Natural Language Processing

Table of Contents

OpenNLP NER Extraction pipeline stage
NLP Annotator pipeline stages
NLP features

This topic describes Fusion’s Natural Language Processing (NLP) features, available in the legacy OpenNLP NER Extraction index pipeline stage and NLP Annotator index and query pipeline stages.

Lucidworks offers free training to help you get started.

The Course for Natural Language Processing focuses on how to implement NLP applications to optimize search relevancy:

Visit the LucidAcademy to see the full training catalog.

OpenNLP NER Extraction pipeline stage

The OpenNLP NER Extraction index pipeline stage performs only Named Entity Recognition (NER). This stage is available in all versions of Fusion.

For additional NLP functionality, use the NLP Annotator pipeline stages, available in Fusion versions 4.2 and later. See below for details.

NLP Annotator pipeline stages

The NLP Annotator is both an index pipeline stage and a query pipeline stage. The NLP Annotator performs a variety of fundamental NLP tasks:

Sentence detection
Named Entity Extraction (NER)
Part-of-Speech (POS) Tagging

If configured in an index pipeline, the NLP annotator performs selected NLP tasks on raw document content during the indexing process (see more details here). If configured in a query pipeline, the NLP annotator performs selected NLP tasks on the query text content (see more details here).

NLP features

Fusion’s NLP Annotator pipeline stages include the NLP features described below.

Sentence detection

Sentence detection is the process of analyzing text to determine sentence boundaries. It is typically the first step taken when performing any kind of natural language processing on a document. Commonly, a sentence is indexed as a multi-value field that can be used for various purposes, as in these examples:

Relevancy: Boost documents whose first sentence matches the query terms.
Snippets: When presenting the search results, display the first few sentences of each document.

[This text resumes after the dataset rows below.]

Within HSE12s, orthorhombic Ta5Pt (Cmmm) is found to have a wavenumber of the lowest-lying optical phonon at the Brillouin zone centre (negative if imaginary) of 81.98 1/cm.
Within HSE06, Ag2Zn2AlGaTe6 (P1) is found to have a calculated lowest direct bandgap of 1.151 eV.
SnBi4S7 (P-3m1) was studied in r²SCAN+rVV10, where its calculated lowest direct bandgap equals 0.850 eV.
CaF2 (Fm-3m) was studied in LDA, where its calculated energy gap equals 7.4 eV. Experimentally, it has a band gap of 12.6 eV.
Within PBEsol, rhombohedral Pb3MgSe2Te2 (R3m) is found to have a ΔH_f of -0.6 eV per atom.
Within r2SCAN, tetragonal MgCrO2 (P4/mmm) (remark: not the ground state; without LO-TO splitting) is found to have a highest-frequency Γ mode without LO–TO splitting of 481 1/cm.
Within HSE06, monoclinic Zn2TiO4 (zinc orthotitanate) (C2/m) is found to have a calculated energy gap of 3.9 eV. Experiment gives Zn2TiO4 (cubic inverse spinel, Fd-3m) an optical gap of 3.44 eV (direct Tauc plot, phase assigned within multiphase powder, diffuse reflectance Tauc plot).
Within HSE06, SrNiRuGe2 (I-4m2) (-1.5% biaxial strain in the (001) plane) is found to have a DOS within ~0.2 eV of E_F of 0.222 states/eV per atom, an E_strain of 5.063 meV per atom and a direction-averaged in-plane stress σ_ip (positive for tension) of -2.905 GPa.
Within TASK, C40 chromium disilicide (P6_222) (P = 10 GPa) is found to have a calculated energy gap of 0.6 eV. As measured, CrSi2 (P6222) at ambient pressure has a band gap of 0.3 eV (approximate value).
Within r²SCAN+D3(BJ), rhombohedral La2CuZn (R3m) is found to have a DOS within ~0.2 eV of E_F of 0.882 states/eV per atom, a Fermi velocity averaged over the Fermi surface of 3.205 10⁵ m/s, a modulus of rigidity (Hill average) of 23.91 GPa, an aggregate Young's modulus Y (VRH) of 56.08 GPa, an elastic stiffness c11 of 90.56 GPa and an elastic stiffness c12 of 21.82 GPa.
Within BLYP, trigonal InGa3Al2As6 (P3m1) is found to have an average volume per atom of 26 Å^3/atom.
Within SevenNet-0 (machine-learned potential), hexagonal SrPdO3 (P6_322) is found to have a modulus of rigidity (Hill average) of 29.19 GPa, an aggregate Young's modulus Y (VRH) of 78.30 GPa, an elastic stiffness c11 of 117.5 GPa, an elastic stiffness c12 of 72.33 GPa, an elastic stiffness c13 of 58.73 GPa and an elastic stiffness c33 of 125.5 GPa.
monoclinic Hf2TiS5Se (Cm) (+1.5% [100] uniaxial strain) was studied in rVV10, where its calculated energy gap equals 0.4 eV.
Within PBEsol, rhombohedral FeB2 (iron diboride) (R-3m) (remark: without LO-TO splitting) is found to have a highest-frequency Γ mode without LO–TO splitting of 918 1/cm.
rhombohedral Na2AgScCl6 (R-3) was studied in r²SCAN+D3(BJ)-ATM, where its mean clamped-ion dielectric constant equals 3.176, its direction-averaged n(0) equals 1.782 and its n_e − n_o equals 0.029.
tetragonal Sc3Pd2Ga (P4/mmm) was studied in PET-OMat-S (machine-learned potential), where its elastic stiffness c44 equals 49.72 GPa, its VRH Poisson's ratio equals 0.333, its longitudinal wave velocity of the polycrystalline aggregate equals 4.860 km/s, its isotropic aggregate V_S equals 2.434 km/s and its Debye characteristic temperature from elastic data equals 307.3 K.
Ag2In3Sn (Fmm2) was studied in r²SCAN-L, where its DOS within ~0.4 eV of E_F equals 0.380 states/eV per atom.
cubic MgZrAuAg (F-43m) was studied in HSE06, where its bulk elastic modulus equals 111 GPa.
Within PET-OMAD-S (machine-learned potential), Y2CS (R3m) (-0.75% biaxial strain in the (11-20) plane) is found to have an average volume per atom of 18 Å^3/atom.
Within r2SCAN, KTlCu4Nb2S8 (Pm) (+2% biaxial strain in the (100) plane, other dimensions held) is found to have a calculated lowest direct bandgap of 1.783 eV.
Within PBEsol, Sn2Ge4SiC (Fmm2) (+1.6% uniaxial strain along [001]) is found to have an average volume per atom of 22 Å^3/atom.
Within MACE-MPA-0 (machine-learned potential), monoclinic Gd2Si2O7 (gadolinium pyrosilicate) (C2/m) is found to have a ΔH_f of -3.4 eV per atom.
Within HSE06, monoclinic BaSr2Cu3O6 (C2/m) is found to have an average volume per atom of 14 Å^3/atom.
Within HSE06, monoclinic CsKIn2O2 (Cm) is found to have a wavenumber of the lowest-lying optical phonon at the Brillouin zone centre (negative if imaginary) of 49.79 1/cm.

Formula & Space group & Case & observed & Theory & Remark & Result \\
\hline
hexagonal tantalum disilicide (TaSi$_{2}$) & P6$_{4}$22 & (10-12) surface, outer planes as cut: TaSi/Ta/TaSi/Si at depths of 0.0/0.5/0.9/1.3 Å & TaSi2 (P6222): work function = 4.71 eV (298 K) & r2SCAN+rVV10//rev-vdW-DF2 & not checked against measurements & E$_{vac}$ − E$_{F}$ 4.1 eV \\
coincidence interface of Cu(111) with Ta-terminated rock-salt TaN(111) & - & 13:9 coincidence cell, rotation angle 13.9°, TaN strained by -2.3% and -2.3% & - & DFT-PBEsol & the same calculation in r2SCAN missed its lab check; an idealized interface; the partner has distorted & adhesion energy 4.32 J m⁻² \\
aqueous cleavage of the Si-O bond of Si(OH)3-OH by two HF & - & 1 M pre-complexed etchant, +3 explicit H2O, associative route & - & ωB97M-V/SMD//B3LYP-D4 & this method missed its lab check & gas-phase electronic contribution to ΔG‡ at 25 °C -30.0 kJ mol⁻¹; continuum solvation correction ΔΔG_solv to the free-energy barrier at 25 °C 14.8 kJ mol⁻¹; ZPE contribution to ΔG‡ at 25 °C 14.9 kJ mol⁻¹; thermal enthalpy component of the free energy barrier at 25 °C -3.2 kJ mol⁻¹; -TΔS term in the Gibbs free energy barrier at 25 °C 59.1 kJ mol⁻¹ \\
Ruddlesden-Popper Sr2TiO4 & - & (001) film clamped to the lattice of SrVO3, space group I4/mmm, the ideal Ruddlesden-Popper cell's axes a ≤ b & - & DFT-PBEsol & the same calculation in r2SCAN+rVV10 missed its lab check; r2SCAN+rVV10 missed a lab check of how strain shifts anatase's soft mode & polar soft-mode frequency ω$_{SM}$ along a 159 cm^-1; soft-mode frequency ω$_{s}$ in the b direction 159 cm^-1; soft-mode frequency along the c axis 210 cm^-1; fractional soft-mode contribution to ε$_{ion}$ along a 0.51; soft-mode share of the b-axis lattice permittivity 0.51; soft-mode fraction of the ionic dielectric tensor component ε$_{ion}$,cc 0.35 \\
amorphous organosilica (SiCOH) with a quarter of its siloxane linkages replaced by Si-CH$_{2}$-Si (represented by Si$_{32}$C$_{16}$O$_{48}$H$_{32}$) & - & one CO molecule, lowest-energy site in one cell, centered 3.26 Å from the nearest atom of the pristine glass, shortest contact O–H 3.07 Å & - & PBE0-D3(BJ) on r2SCAN+rVV10 geometries & not checked against measurements; the glass is a bond-switching model & solution energy E$_{sol}$ (gas-phase reference, negative = bound) -0.30 eV \\
gas-phase ion-pair formation e⁻ + Hf(EtCp)(NMe2)3 → Hf(NMe2)3⁺ + EtCp⁻ + e⁻ & - & - & - & PBE0-D3(BJ)//ωB97X-D3(BJ) & not checked against measurements & minimum energy thermochemically required for the reaction at 0 K 7.80 eV \\
elementary step CH$_{3}$N(CH)CHCHNCH$_{3}$* → CH$_{3}$NCHCH* + CH$_{3}$NCH* on CoSi(100) with mixed Co/Si termination & - & - & - & harmonic transition-state theory on RPBE//rev-vdW-DF2 & - & log10 of the forward rate constant in s⁻¹ at 200 °C -2.1; log10 of the forward rate constant in s⁻¹ at 300 °C 0.5; log10 of the forward rate constant in s⁻¹ at 400 °C 2.3; log10 of the backward rate constant in site⁻¹ s⁻¹ at 300 °C and unit coverages -3.3 \\
zinc-blende Si$_{0.5}$Ge$_{0.5}$ & F-43m & Cd at the Si position, ordered compound, not a random alloy, M$_{tot}$(q = 0) = 2 μB, M$_{tot}$(q = -1) = 1 μB & - & DD-r2SCAN & the spin is unsure; such barriers missed their lab check, and real ones can be far lower & Marcus-theory energy barrier to electron capture, initial charge 0 1.92 eV; E$_{b}$ (Marcus), hole capture, q = -1 0.15 eV \\
reduced-density amorphous InGaZnO$_{4}$ (ρ = 4.75 g cm⁻³) & - & Zn atom (bonded to 4 O; 2.58 Å from the defect) at interstitial H (charge +1; as a hydroxyl; nearest metals Zn at 2.5 Å, Ga at 2.6 Å, Zn at 2.6 Å, In at 2.6 Å and In at 2.8 Å) & - & LAK on r2SCAN geometries & such values missed their lab check; a learned potential made the glass; the sign means little, as η is near 1 & ⁶⁷Zn NMR quadrupolar coupling parameter C_Q 15.3 MHz \\
the gas-phase dissociation NbH3 → NbH2 + H & - & - & - & CCSD(T)//ωB97X-D3(BJ) & not checked against measurements; a structure keeps a stray imaginary mode & bond dissociation energy D_0 2.73 eV \\
a free-standing (101) film of 8 cation layers cut from polar orthorhombic (Pca21) ZrO2 & - & polar axis c, in-plane lattice relaxed, with areas as cut, bare, faces named by its polarization as cut & - & LDA on r2SCAN+rVV10 geometries & not checked against measurements; the film left that phase as it relaxed, and what it became depends on the search & surface excess energy per unit area relative to the parent crystal, averaged over both sides 1.875 J m⁻²; energy above the bulk monoclinic (P21/c) polymorph 582.4 meV per cation; vacuum level of the positively polarized surface relative to the negatively polarized surface -0.96 eV \\
SiH$_{3}$(NiPr$_{2}$) adsorbate on monoclinic HfO$_{2}$(001) bearing 7.6 bridging F per nm² from fluorination & - & molecular adsorption, coverage 0.95 nm⁻² & - & RPBE-D3//r2SCAN+rVV10 & not checked against measurements; one of several forms of this termination; the surface is metastable, as it has a lower form & adsorption energy, defined as E(adsorbate/surface) − E(surface) − E(free adsorbate) -0.84 eV \\
gas-phase ion-pair formation e⁻ + BMe3(OH2) → BMe2(OH2)⁺ + CH3⁻ + e⁻ & - & - & - & CCSD(T)//ωB97X-D3(BJ) & not checked against measurements & minimum energy thermochemically required for the reaction at 0 K 8.85 eV \\
isolated system of one neutral boron atom and one neutral zinc atom & - & most stable electronic state found within the spin-unrestricted approach & - & scalar-relativistic ωB97M-V & unlike r2SCAN's & difference between the numbers of majority- and minority-spin electrons at 1.5 Å 1; difference between the numbers of majority- and minority-spin electrons at 1.6 Å 1 \\
antiparallel bilayer HfS$_{2}$ with AbC AcB stacking & - & ε$_{xx}$ = ε$_{yy}$ = +2%, atomic planes listed from the bottom, A/B/C for anions and a/b/c for cations & - & optB86b-vdW & not checked against measurements; sensitive to the choice of valence shells & interlayer gap Δz between the interfacial atomic planes 3.032 Å \\
silicon (Si) & - & substitutional Ag, charge -1, spin 1, about C3v symmetry, nucleus: Si with 4 Si at 2.36 Å, 7.69 Å from the atom with the most spin, mean of 6 alike & - & DFT-HSE06 & the ground state is unsure; the isotropic part lacks core polarization & ²⁹Si a$_{iso}$ -4.44 MHz; anisotropic ²⁹Si hyperfine constant b (A∥ = a + 2b) -0.94 MHz \\
an isolated pair of neutral Sc and I atoms & - & lowest electronic state found, relative to the separate atoms & - & scalar-relativistic MP2 & not checked against measurements & interaction energy ΔE$_{int}$ at 0.7 Å 630.7 eV; interaction energy ΔE$_{int}$ at 0.8 Å 401.4 eV; interaction energy ΔE$_{int}$ at 0.9 Å 268.7 eV; interaction energy ΔE$_{int}$ at 1 Å 183.9 eV; interaction energy ΔE$_{int}$ at 1.1 Å 125.8 eV; interaction energy ΔE$_{int}$ at 1.2 Å 85.24 eV \\
bare Ru(0001) & - & C atom (in CH3; bonded to 3 H, and to 3 Ru of the surface) of reacted AlMe2(OiPr) (split into C4H10AlO (on Ru) and CH3 (on Ru)), coverage 0.99 per nm² & - & r2SCAN ΔSCF on r2SCAN+rVV10 geometries & its lab check passed, but had no case like this; other products may be lower & Fermi-referenced C 1s XPS binding energy calibrated to a single measured peak 284.15 eV \\
hydroxyl-terminated α-Al$_{2}$O$_{3}$(0001) at a bridging OH coverage of 15.3 nm⁻² & - & F atom (in F5Mo; bonded to Mo; accepting an H bond from O; one of 4 alike) of the adsorbed product of the step O-H* + MoF6 → O-MoF5* + HF, surface coverage 0.73 nm⁻² & - & r2SCAN on r2SCAN+rVV10 geometries & the product may have lower forms; less sure, as electrons probably drifted into a level that the hole pulls down & Bader charge on F in the core-hole state, including the charge of the hole 0.03 e; ΔN$_{Bader}$ of the adsorbate (core-hole state minus ground state, overestimates charge transfer) 0.27 \\
amorphous mixed oxide of indium, gallium and zinc in the atomic proportions 4:1:1 & - & O atom (bonded to 3 In and 1 Ga at 1.89 to 2.23 Å), undefected host, quenched structure no. 3 & - & DFT-r2SCAN & such values missed their lab check; a learned potential made the glass & ¹⁷O quadrupolar coupling constant C_Q -1.92 MHz; quadrupolar asymmetry parameter η$_{Q}$ 0.74 \\
wurtzite-structure ZnO with 50% of its cation sites occupied by Mg & - & (0001) thin film, in-plane biaxial strain -2%, one Zn$_{24}$Mg$_{24}$O$_{48}$ quasirandom supercell, homogeneous ferroelectric switching along the path through the planar h-BN-like configuration & - & HSE06 on r2SCAN+rVV10 geometries & not checked against measurements & polarization reversal barrier 334.0 meV per formula unit \\
platinum (Pt) & - & substitutional Al & - & RPBE & the same calculation in PBEsol missed its lab check & isotropic elastic dipole (positive for lattice expansion) -2.9 eV \\
magnesium oxide (MgO) & - & complex formed by N at the O position and F at the O position, ground-state structure at each charge state q & - & DFT-r2SCAN & the supercell may bias an open shell's anisotropy; not checked against measurements & minimum principal component of the elastic dipole tensor, charge state +1, Fermi level at the valence band maximum (positive for expansion) 3.0 eV; intermediate principal value of the elastic dipole tensor (positive = expansive) for charge state +1, Fermi level at the VBM 5.0 eV; maximum principal elastic dipole, charge +1, E$_{F}$ − E$_{VBM}$ = 0 (positive for expansion) 7.8 eV \\
an isolated pair of neutral In and Ba atoms & - & lowest electronic state found, classical scattering by the repulsive part of the potential, In striking Ba at rest, by laboratory energy & - & scalar-relativistic r2SCAN & not checked against measurements & cross-section for nuclear stopping at an energy of 184 eV 539 eV Å²; cross-section for nuclear stopping at an energy of 551 eV 1010 eV Å²; cross-section for nuclear stopping at an energy of 1836 eV 1910 eV Å²; cross-section for nuclear stopping at an energy of 5508 eV 3070 eV Å² \\
CH$_{2}$CH$_{2}$CH$_{2}$CH$_{2}$CH$_{2}$CH$_{2}$CH$_{2}$CH$_{2}$ ring adsorbed on Rh(211) & - & - & - & rev-vdW-DF2 & this method missed its lab check & energy of adsorption (negative = exothermic) -0.97 eV; ΔE$_{form}$ (ref. CH$_{4}$(g) and H$_{2}$(g)) 4.50 eV \\
rutile tin dioxide & P4$_{2}$/mnm & Al at the Sn position, ground-state structure at each charge state q & - & DD-r2SCAN & the supercell may bias an open shell's anisotropy; not checked against measurements & minimum principal component of the elastic dipole tensor, charge state +1, Fermi level at the valence band maximum (positive for expansion) -9.3 eV; intermediate principal value of the elastic dipole tensor (positive = expansive) for charge state +1, Fermi level at the VBM -7.1 eV; maximum principal elastic dipole, charge +1, E$_{F}$ − E$_{VBM}$ = 0 (positive for expansion) -5.3 eV \\
one N atom replacing one O atom in amorphous In-Ga oxide (In:Ga atomic ratio 1:1) & - & parent site O, CN = 3: Ga (1.83 Å), In (2.11 Å), In (2.16 Å) & - & DD-PBE0 & a learned potential made the glass; not checked against measurements, and a related check on crystals missed; a single hole may be bound too weakly; one site in one model & effective Hubbard correlation energy U of the defect 0.16 eV \\
gas-phase dissociation AgMe⁺ → Ag⁺ + CH3 & - & - & - & ωB97M-V//ωB97X-D3(BJ) & not checked against measurements & E$_{diss}$ at 0 K 1.02 eV \\
isolated system of one neutral rhodium atom and one neutral tungsten atom & - & positive sign corresponds to δ+ on W, lowest electronic state obtained & - & scalar-relativistic r2SCAN & - & dipole moment function μ(R) at R = 0.4 Å -0.21 D; dipole moment function μ(R) at R = 0.45 Å 0.51 D; dipole moment function μ(R) at R = 0.5 Å 0.71 D; dipole moment function μ(R) at R = 0.6 Å 0.37 D; dipole moment function μ(R) at R = 0.7 Å 0.08 D; dipole moment function μ(R) at R = 0.8 Å 1.20 D \\
amorphous SiO$_{2}$ surface model (OH coverage = 4.1 nm⁻²) & - & band of the bend of CH bonded to two C and Hf (the 4th highest in wavenumber of 5 such; 2 modes per cell) at the reacting site before the step O-H* + O-Hf(C5H5)(NMe2)2* → (O)2Hf(C5H5)(NMe2)* + HNMe2 (earlier: HfCp(NMe2)3 binds at O-H and loses NMe2 as HNMe2), cell covering 1.5 square nanometres & - & r2SCAN+rVV10 & such values missed their lab check in r2SCAN+rVV10; one small patch, and a learned potential made the glass & harmonic vibrational frequency of the band's lowest mode 907 cm^-1; harmonic frequency ω of the band's highest-frequency mode 920 cm^-1 \\
InGaZnO4 (R3m) with Ge on 6.25% of the Ga sites (7.7×10²⁰ cm⁻³) & - & crystal with Ga and Zn in separate layers, periodic array of neutral dopants, at the undoped r2SCAN lattice, no spin-orbit coupling & - & TASK on r2SCAN geometries & not checked against measurements & height of the Fermi level above the conduction band bottom for rigid-band doping of the pure crystal to the same free-electron density 0.918 eV; DOS(E$_{F}$) of the pristine host under equivalent rigid-band electron doping 1.5e+21 per eV per cm³ \\
monoclinic ordered In$_{0.125}$Al$_{0.875}$N & Cm & Be at the In position, ordered alloy & - & DD-RSH-CAM & a lower state may be missing; this method missed its lab check on levels & ZPL energy for electron capture by the 0 charge state 3.51 eV; structural relaxation energy after a defect of charge 0 captures an electron 1.24 eV; mean phonon energy ħω for electron capture at q = 0 65 meV; lower bound on the electron–phonon coupling strength (Huang–Rhys S) for electron capture at defect charge 0 19.0; classical CC-diagram barrier to nonradiative electron trapping by a defect of charge 0 1.04 eV; luminescence band maximum for radiative capture of an electron by the defect with charge 0 2.27 eV \\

Named Entity Recognition (NER)

Named Entity Recognition is a popular technique used in information extraction to identify and segment the named entities and classify or categorize them under these predefined classes:

person
organization
location

For example:

Person		Organization		Location
Jane	is the CEO of	Example Company	, based in	San Francisco.

Person

Organization

Location

Jane

is the CEO of

Example Company

, based in

San Francisco.

Name entity recognition is widely leveraged by today’s text mining projects. When organizations store large volumes of business documents in Fusion, the natural next step is to turn the large volume of text-centric data into some kind of knowledge base.

Take entity linking projects, for example: The client may want to link all relevant documents with an existing list of entities of interest. One way of doing this is to extract entities from all raw text documents, then perform fuzzy matching or another kind of text pattern matching to link relevant documents with a specific entity from the given list. This is more efficient than scanning the whole document and trying to search for the entity name. In this scenario, NER extraction is an ideal tool.

Fusion has integrated NER capability into its indexing and query pipelines to enable customers to perform knowledge discovery easily.

Part-of-Speech (POS) tagging

One of the most important roles of POS tagging is "word sense disambiguation". For instance, when searching for the word "present", if the intent is to look for the concept of gift, then having the word "present" tagged as a "noun" will help filter out content with "present" as a verb, representing an action of bringing before the public.